# [Instructions to follow]
Which lines in the data below contain the word "GPAW"? Pull each of them out.

# [Extracted data]
Tetragonal MoCo2Al3 from first principles

This crystal was derived from RuCo2Al3 (P4/mmm) by replacing Ru by Mo.

Method
Structure relaxed by r2SCAN in the program VASP. Relaxed separately: PBEsol (VASP), the machine-learned potential PET-OMAD-S and LDA (GPAW).

Computing times, on virtual CPUs of a shared Intel Xeon server
Method | k-points | One run
r2SCAN (VASP) | 13×13×4 | not given
PBEsol (VASP) | 13×13×4 | not given
LDA (GPAW) | 13×13×4 | 96 s on 2 CPUs
MS-PBEl (VASP) | 13×13×4 | not given
PET-OMAD-S | n/a | under 1 s on 1 CPU
One run is the wall time to compute the 6-atom cell from scratch, at fixed geometry with those k-points, plus any analysis of its bands, orbitals and charges, which differs between methods.

r2SCAN: r2SCAN wasn't tried, as PBEsol gave no value, with this reason: “The thermal expansion follows from the elastic constants, which in this metal change too much with the k-mesh or smearing.” The properties listed below are for a state with no moment on Co. The density of states is a broadened average over interpolated bands, and can be 20% or more from the value at the Fermi level itself.

Structure
The crystal is tetragonal, P4/mmm (No. 123), with a = 2.803 Å, c = 9.556 Å. Its sites are Al 1d (1/2, 1/2, 1/2), 2h (1/2, 1/2, 0.204); Co 2g (0, 0, 0.349); Mo 1a (0, 0, 0).

Properties
Property | Method and value
Formation energy (eV/atom) | r2SCAN gives −0.398, PBEsol gives −0.427, LDA gives −0.458
Volume per atom (Å³) | r2SCAN gives 12.51, PBEsol gives 12.46, PET-OMAD-S gives 12.45, LDA gives 12.18
Bulk modulus (GPa) | PBEsol gives 188, PET-OMAD-S gives 179
Density of states at E_F (states/eV per atom) | r2SCAN gives 0.65, PBEsol gives 0.75, LDA gives 0.72
Highest phonon at Γ (cm⁻¹) | PBEsol gives 402, PET-OMAD-S gives 402, LDA gives 410

It has no band gap in r2SCAN, and the states at the Fermi level are mainly Co d and Mo d. The hybrid HSE06 in the program VASP has no result, as it failed a test of convergence.

Stability
At 0 K, PBEsol finds no imaginary vibration at the zone centre.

# [Completed task]
Structure relaxed by r2SCAN in the program VASP. Relaxed separately: PBEsol (VASP), the machine-learned potential PET-OMAD-S and LDA (GPAW).
LDA (GPAW) | 13×13×4 | 96 s on 2 CPUs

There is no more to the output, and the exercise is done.